I don't know the answer to those questions yet. IIRC the para timer
algorithms also only worked when the join was n-1, not in the n-m
case. For a first pass I suspect we'll take what they have, and for
jobs with a join in them we'll use our old style of progress
indication. We can then grow the join use of paratimer as we have
available statistics. Hopefully as we integrate with systems like
Howl we'll get this statistics information we need, at least in some
cases.
Alan.
On Feb 17, 2011, at 9:14 AM, Renato Marroquín Mogrovejo wrote:
Hi Laukik,
I did see their work, but I guess I asked a question too vague, my
bad (:
I asked about Parallax because in that work they strongly emphasize
that
they had it implemented in Pig, so I wondered, but in the case of
ParaTimer
I kinda assumed they didn't open-sourced.
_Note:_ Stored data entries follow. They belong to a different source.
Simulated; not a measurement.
{"formula": "Y2Cu7Ga3", "space_group": "P2/m", "property": "plasma frequency and Fermi velocity", "method": {"name": "r²SCAN", "program": "The DFT code and BoltzTraP2 26.3.1", "known_error": "In our tests on 28 metals, its plasma frequencies missed the measured ones by 13% in the median and were mostly too high, most of all in the magnets Fe and FeSn, at 1.7 and 2.6 times the measured."}, "notes": ["BoltzTraP2 interpolated the bands from 6204 irreducible k-points. The sums over the Fermi surface are at 300 K, without spin–orbit coupling. The plasma frequency is Drude's, unscreened. All electrons are taken to have one mean free path λ, which isn't calculated. Correlations that make electrons heavier are left out."], "structure": {"cell": {"a": 5.057, "b": 4.104, "c": 8.803, "beta": 90.76}, "sites": [["Y", "2m", 0.2501, 0, 0.2486], ["Cu", "1b", 0, 0.5, 0], ["Cu", "1e", 0.5, 0.5, 0], ["Cu", "1f", 0, 0.5, 0.5], ["Cu", "2m", 0.2453, 0, 0.5822], ["Cu", "2m", 0.2532, 0, 0.92], ["Ga", "1h", 0.5, 0.5, 0.5], ["Ga", "2n", 0.235, 0.5, 0.756]], "relaxed_in": "r²SCAN", "starting_structure": "a guess, made by putting other elements into another crystal's structure, and relaxing or resizing it with learned potentials"}, "values": {"plasma_frequency_eV": 5.14, "rms_fermi_velocity_1e5_m_per_s": 6.29, "resistivity_times_mean_free_path_1e-16_ohm_m2": 12.5, "lowest_plasma_frequency_eV": 4.6, "highest_plasma_frequency_eV": 5.64, "resistivity_times_mean_free_path_along_best_axis_1e-16_ohm_m2": 10.2, "resistivity_times_mean_free_path_along_worst_axis_1e-16_ohm_m2": 15.6}, "ground_state": {"method": "r²SCAN", "program": "dft", "energy_above_hull_meV_per_atom": 0, "magnetic_order": "none"}, "notes_on_the_results": {"notes": ["The plasma frequency is 5.64 eV along b, 5.13 along c and 4.60 along a, with a root mean square of 5.14. On their own k-mesh, these sums have 0.39 states per eV and atom at the Fermi level.", "The resistivity times λ is 10.2 × 10⁻¹⁶ Ω m² along b, 12.8 at 2° from the normal to the ab plane and 15.6 at 2° from a, with a harmonic mean of 12.5."]}, "run_times": {"this_property": ["r²SCAN single point with band energies, 17 runs (12 atoms, 252 k-points): from 14 s (bands at 116 k-points) to 35 s (bands at 320 k-points) on 16 vCPUs (AMD EPYC), summing to 7.9 min.", "BoltzTraP2, band interpolation and Boltzmann transport, 4 runs (12 atoms, 8 bands): from 10 s (116 irreducible k-points) to 45 s (2,289 irreducible k-points) on 4 vCPUs (AMD EPYC), summing to 77 s.", "BoltzTraP2, band interpolation and Boltzmann transport (12 atoms, 8 bands, 6,204 irreducible k-points): 92 s on 32 vCPUs (AMD EPYC).", "Together these used 3.0 vCPU-hours."]}}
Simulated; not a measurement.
{"formula": "YPO4", "space_group": "P2_1/c", "property": "elastic stiffness", "method": {"name": "r²SCAN, from the stresses under strains of about 1% with the atoms relaxed, at 0 K", "program": "dft", "known_error": "In our tests of r²SCAN on semiconductors and insulators without moments, the bulk modulus was typically 6% from the measured one (167 crystals), and the shear modulus 4%, mostly too high (57)."}, "notes": ["The constants are the independent ones, in Voigt's notation, with x along a and y in the plane of a and b.", "The first three moduli are a polycrystal's, as Hill's means of Reuss's and Voigt's bounds, and they give the sound speeds and the Debye temperature. The hydrostatic bulk modulus is a single crystal's, in the limit of zero pressure. The minimum conductivity is Cahill's estimate of what vibrations alone would carry in the same solid fully disordered, at high temperature, and isn't the crystal's.", "An elastically stable crystal can still have unstable vibrations.", "The remaining notes are on the crystal's structure and ground state.", "The gap in r²SCAN is typically 20 to 30% too narrow, by our tests."], "values": {"bulk_modulus_GPa": 136, "shear_modulus_GPa": 66.3, "young_modulus_GPa": 171, "poisson_ratio": 0.29, "elastically_stable": true, "elastic_constants_GPa": {"C11": 254, "C12": 71.1, "C13": 96.6, "C22": 248, "C23": 96.1, "C33": 204, "C44": 69.0, "C55": 63.3, "C66": 60.4, "C15": 5.5, "C25": -16.2, "C35": -14.8, "C46": -11.8}, "density_g_per_cm3": 4.48, "hydrostatic_bulk_modulus_GPa": 135, "bulk_modulus_bounds_GPa": [135, 137], "shear_modulus_bounds_GPa": [64.5, 68.0], "universal_anisotropy_index": 0.28, "bulk_over_shear_modulus": 2.06, "young_moduli_along_x_y_z_GPa": [202, 198, 144], "linear_compressibilities_along_x_y_z_per_TPa": [2.17, 2.39, 2.82], "longitudinal_sound_speed_km_per_s": 7.08, "transverse_sound_speed_km_per_s": 3.84, "mean_sound_speed_km_per_s": 4.29, "debye_temperature_K": 568, "minimum_lattice_thermal_conductivity_W_per_m_K": 1.6}, "measured": ["Measured on YPO4 (zircon, I41/amd): bulk modulus 149 GPa (300 K, synchrotron powder XRD).", "Measured on YPO4 (zircon, I41/amd): bulk modulus 132 GPa (ultrasound).", "Measured on YPO4 (xenotime (zircon type), I41/amd): density 4.307 g/cm³ (299 K, X-ray density, X-ray diffraction).", "Measured on YPO4 (xenotime, I41/amd): density 4.25 g/cm³.", "Measured on YPO4 (I41/amd): density 4.31 g/cm³."], "structure": {"cell": {"a": 6.292, "b": 6.777, "c": 7.912, "beta": 126.18}, "sites": [["Y", "4e", 0.1887, 0.1522, 0.2816], ["P", "4e", 0.311, 0.6603, 0.1981], ["O", "4e", 0.1208, 0.6616, 0.6144], ["O", "4e", 0.1807, -0.0014, 0.7475], ["O", "4e", 0.3447, 0.5993, 0.028], ["O", "4e", 0.4054, 0.2085, 0.1178]], "relaxed_in": "r²SCAN", "starting_structure": "a calculated one from the Materials Cloud three-dimensional crystals database, as copied in the data set Massive Atomic Diversity"}, "ground_state": {"method": "r²SCAN", "program": "dft", "energy_above_hull_meV_per_atom": 38, "magnetic_order": "none"}, "notes_on_the_results": {"notes": ["The remaining notes are on the crystal's structure and ground state.", "The crystal lies 38 meV per atom above another structure of this formula, a measured one (COD 1530427) in space group I4_1/amd."]}, "run_times": {"this_property": ["r²SCAN relaxation in a fixed cell for the elastic constants, 9 runs (24 atoms, 72 k-points): from 10 s (2 steps) to 25 s (5 steps) on 16 vCPUs (AMD EPYC), summing to 2.8 min."]}}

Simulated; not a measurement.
{"formula": "Fr2Rb2OAt2", "space_group": "I4/mmm", "property": "effective masses", "method": {"name": "r²SCAN+rVV10 without spin–orbit coupling or phonons, as the bare bands' conductivity masses, averaged over each edge's carriers at 300 K", "program": "The DFT code and BoltzTraP2 26.3.1"}, "notes": ["A carrier's mass is the harmonic mean over directions.", "The distance to the next band is the least at one k-point, among the states within 0.1 eV of the edge.", "Spin–orbit coupling on its heavy atoms can change the masses markedly.", "Values are capped at 50 mₑ. A heavier mass is only rough, and the interpolation's noise can make it far too light.", "The remaining notes are on the crystal's structure and ground state.", "Nearly all the compounds of At and Fr from which the hull is built are copies of like elements' compounds, so a missing competing phase is likelier than usual.", "Spin–orbit coupling, left out unless a result names it, is strong in At. In our r²SCAN tests it raised four astatides' formation energies by 0.2 eV per At atom, lowered KAtF₄'s by as much, and narrowed the astatides' gaps by up to 0.9 eV."], "caution": "Some of these results are doubtful; see the notes after them.", "structure": {"cell": {"a": 5.717, "c": 19.186}, "sites": [["Fr", "4e", 0, 0, 0.1469], ["Rb", "4c", 0, 0.5, 0], ["O", "2a", 0, 0, 0], ["At", "4e", 0, 0, 0.3649]], "relaxed_in": "r²SCAN+rVV10", "starting_structure": "a guess, made by putting other elements into another crystal's structure, with its cell estimated from like compounds, by learned potentials and a fit to DFT's volumes"}, "values": {"electron_mass_mₑ": 0.28, "electron_masses_by_direction_mₑ": {"in the ab plane": 0.27, "along c": 0.29}, "electron_density_of_states_mass_mₑ": 0.27, "effective_density_of_conduction_states_at_300_K_per_cm3": 3.6e+18, "conduction_bottom_at": "Γ", "distance_to_the_next_conduction_band_eV": 1.02, "hole_mass_mₑ": 2.0, "hole_masses_by_direction_mₑ": {"in the ab plane": 1.3, "along c": "over 50"}, "hole_density_of_states_mass_mₑ": 6.7, "effective_density_of_valence_states_at_300_K_per_cm3": 4.3e+20, "valence_top_at": "Γ", "distance_to_the_next_valence_band_eV": 0.0}, "ground_state": {"method": "r²SCAN+rVV10", "program": "dft", "energy_above_hull_meV_per_atom": 12, "magnetic_order": "none"}, "notes_on_the_results": {"notes": ["Holes, whose edge lies at Γ: 1.33 mₑ in the ab plane and 92 along c, with a harmonic mean of 1.97. Their density-of-states mass, with all bands and valleys, is 6.65 mₑ. Two bands meet at the edge, to within 5 meV.", "The gap of these bands, 1.03 eV, is well under HSE06's with spin–orbit coupling, 1.76, so a light band's mass is probably too light.", "The remaining notes are on the crystal's structure and ground state.", "At its size, the gap in r²SCAN+rVV10 is typically 20 to 40% too narrow, by our tests, and can be under half the real one."], "on_the_method": {"known_error": "These bands' gap is far from HSE06's, which our tests don't cover, and a light band's mass can then be off by a factor of two or more."}}, "run_times": {"this_property": ["r²SCAN+rVV10 single point with band energies, 2 runs (7 atoms, 32 k-points): 17 s (bands at 1 k-point) and 24 s (bands at 20 k-points) on 4 vCPUs (Intel Xeon).", "r²SCAN+rVV10 single point with band energies, 5 runs (7 atoms, 32 k-points): from 15 s (bands at 107 k-points) to 36 s (bands at 320 k-points) on 16 vCPUs (Intel Xeon), summing to 1.9 min.", "BoltzTraP2, band interpolation and Boltzmann transport (7 atoms, 4 bands, 519 irreducible k-points): 7 s on 4 vCPUs (AMD EPYC).", "Together these used 34 vCPU-minutes."]}}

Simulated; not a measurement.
{"formula": "CaHg2Br6", "space_group": "C2/c", "property": "Bader charges", "method": {"name": "r²SCAN+rVV10, with Bader's analysis of the density", "program": "our DFT code", "known_error": "In our tests on over 100 crystals, our DFT code's and VASP's mean charges of an element differed by 0.01 e in the median, and by about 0.3 e at most, in perchlorates, where our DFT code's match a calculation with all the electrons."}, "notes": ["Sites are numbered by element in the order of the structure's list, and are given only where an element's atoms differ by 0.05 e or more.", "A Bader charge is not an oxidation state: in a salt it's usually smaller, and in an alloy it also counts how the atoms share the space.", "Our own script averages the atoms' charges, and gives any maximum of the density on a bond between two like atoms of a non-metal or metalloid to those atoms.", "The values leave out spin–orbit coupling.", "The remaining notes are on the crystal's structure and ground state.", "The gap of a halide in r²SCAN+rVV10 is typically 25 to 35% too narrow, by our tests.", "With spin–orbit coupling a gap in r²SCAN+rVV10 is usually too narrow, so it needn't be nearer the real one than the gap without."], "structure": {"cell": {"a": 13.224, "b": 12.247, "c": 7.296, "beta": 99.97}, "sites": [["Ca", "4e", 0, 0.0945, 0.25], ["Hg", "8f", 0.1679, 0.4141, 0.3154], ["Br", "8f", 0.119, 0.0822, 0.622], ["Br", "8f", 0.1257, 0.2474, 0.0997], ["Br", "8f", 0.1191, 0.3981, 0.6462]], "relaxed_in": "r²SCAN+rVV10", "starting_structure": "a calculated one from the Alexandria database"}, "values": {"mean_charges_e": {"Ca": 1.56, "Hg": 0.71, "Br": -0.5}, "charges_of_unlike_sites_e": {"Br1": -0.66, "Br2": -0.51, "Br3": -0.32}, "mean_basin_volumes_Å3": {"Ca": 13.8, "Hg": 26.0, "Br": 37.5}}, "ground_state": {"method": "r²SCAN+rVV10", "program": "our DFT code", "energy_above_hull_meV_per_atom": 50, "magnetic_order": "none"}, "run_times": {"this_property": ["Our DFT code, r²SCAN+rVV10 single point with Bader charges (18 atoms, 75 k-points): 19 s on 16 vCPUs (Intel Xeon)."]}}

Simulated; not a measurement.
{"formula": "Cs2LiCrO4", "space_group": "Cc", "property": "magnetic ground state among collinear orders", "method": {"name": "r²SCAN+U (U = 1 eV on Cr)", "program": "dft", "known_error": "On oxides and halides with a U in our tests, it told rightly whether a magnet has a net moment or is an antiferromagnet in 158 of 184, missed measured ordered moments by 0.3 μB on average, and gave an order to 10 of 11 that really have none. Its competing phases and elements may have used any of our builds. Put on one zero, their energies agreed within 0.13 meV per atom in nine of ten, but about one magnetic run in fifty ended in another state."}, "notes": ["The moments are spins alone, and a site's is that within a sphere whose radius is about 0.4 of its atom's shortest bond.", "With a U, an order of the d orbitals can distort a crystal far more than it really does."], "caution": "Some of these results are doubtful; see the notes after them.", "structure": {"cell": {"a": 6.016, "b": 12.147, "c": 8.194, "beta": 91.28}, "sites": [["Cs", "4a", 0, 0.0719, 0], ["Cs", "4a", 0.0087, 0.3933, 0.1385], ["Li", "4a", 0.0051, 0.2069, 0.4165], ["Cr", "4a", 0.0061, 0.2998, 0.6981], ["O", "4a", 0.0012, 0.3611, 0.51], ["O", "4a", 0.0099, 0.1624, 0.6494], ["O", "4a", 0.2418, 0.34, 0.7982], ["O", "4a", 0.2707, 0.1739, 0.3006]], "relaxed_in": "r²SCAN+U (U = 1 eV on Cr)", "starting_structure": "a guess, made by putting other elements into another crystal's structure, and relaxing or resizing it with learned potentials"}, "values": {"magnetic_order": "ferromagnetic", "kind_of_order_is_decided_in_this_method": false, "net_moment_μB_per_formula_unit": 1.0, "magnetisation_T": 0.078, "site_moments_μB": {"Cr": 0.77}, "list_of_orders": [{"order": "parallel spins", "energy_meV_per_magnetic_atom": 0}, {"order": "spins opposed in none of the Cr–Cr pairs at 5.17 Å, none at 5.28 Å, all at 6.36 Å and all at 6.78 Å", "energy_meV_per_magnetic_atom": 0.1}, {"order": "spins opposed in half of the Cr–Cr pairs at 5.17 Å, half at 5.28 Å, half at 6.36 Å and none at 6.78 Å", "energy_meV_per_magnetic_atom": 1.2}, {"order": "spins opposed in half of the Cr–Cr pairs at 5.17 Å, half at 5.28 Å, half at 6.36 Å and all at 6.78 Å", "energy_meV_per_magnetic_atom": 1.2}, {"order": "spins opposed in all of the Cr–Cr pairs at 5.17 Å, none at 5.28 Å, half at 6.36 Å and half at 6.78 Å", "energy_meV_per_magnetic_atom": 1.9}]}, "ground_state": {"method": "r²SCAN+U", "program": "dft", "energy_above_hull_meV_per_atom": 0}, "notes_on_the_results": {"notes": ["By their coarse meshes of k-points, the list's energies can be several meV off.", "The crystal's relaxation began in space group Cmc2_1 with 16 atoms in the primitive cell, and didn't keep that symmetry.", "The magnetic order is undecided, since the lowest states are too close to rank with confidence. One of them has opposed spins and no net moment, and the values are for another.", "This is the lowest state found from nine collinear starts. The list's distances and energies, per Cr, are from rougher runs with fewer k-points, on the structure relaxed from parallel spins. With the full k-points, and relaxed only where that promised a gain, the best other state lies 0.1 meV per Cr higher. In the rougher runs, an opposed order at +1.5 meV per Cr has a gap in r²SCAN+U that is 0.08 eV wider than parallel spins'. The list leaves out further states, from +1.5 up.", "The electrons with a U may settle in several states, and this is the lowest that a search found in this cell. The orbitals with a U have less symmetry than the starting structure, and the atoms were free to follow.", "In our tests on oxides of tetravalent or pentavalent Cr, so narrow a gap in r²SCAN with a U was typically a quarter of HSE06's. So it may be several times too narrow, though the only one that we could set against measurement was too wide."]}}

It probably is just the
way they
described them both.
And going back to the original question, I mean the main difference
between
Parallax and ParaTimer is that the latter one is able to make progress
estimates for tasks that run in parallel like joins which have two
or more
inputs. But I was actually referring to cardinality estimates for
pre-defined operators. They use the same approach in both works.
They use
regular query optimization techniques, like cost formulas. However,
the use
of these formulas requires to have a-priori knowledge of the data,
or to get
these estimates while in their debug runs. Would this be the best
way to do
it while leveraging Pig?
Thanks in advance.
Renato M.
2011/2/16 Laukik Chitnis <[email protected]>
Hi Renato,
They extended Parallax to ParaTimer -- progress estimator for MR DAGs
(which covers the join case). Here is the paper that talks about it:
http://www.cs.washington.edu/homes/kmorton/camera-ready.pdf
Cheers,
Laukik
On 2/16/11 11:59 AM, "Renato Marroquín Mogrovejo" <
[email protected]> wrote:
I see, I thought it was already part of Pig internals, but oh well,
we will
get there (:
There was one thing that made me think about that work, and it was
the join
case. I mean they say that the progress estimator woudn't deal with
joins.
What do you think it would be a good approach for a join progress
estimator?
Any ideas are more than welcome. Thanks in advance!
Renato M.
2011/2/15 Alan Gates <[email protected]>
Parallax is implemented on a pull from Pig trunk around the 0.2
timeframe.
However, we are working with Kristi to get it integrated into
current Pig.
With some luck, we'll get it integrated into 0.9 (but no promises).
Alan.
On Feb 15, 2011, at 7:54 AM, Renato Marroquín Mogrovejo wrote:
Hi, I wanted to know if "Parallax" [1] is implemented on Pig0.8 and
how it
is being used.
Any hints about its classes would be awesome.
Thanks in advance.
Renato M.
[1] *Toward A Progress Indicator for Parallel Queries. *
ftp://ftp.cs.washington.edu/tr/2009/07/UW-CSE-09-07-01.PDF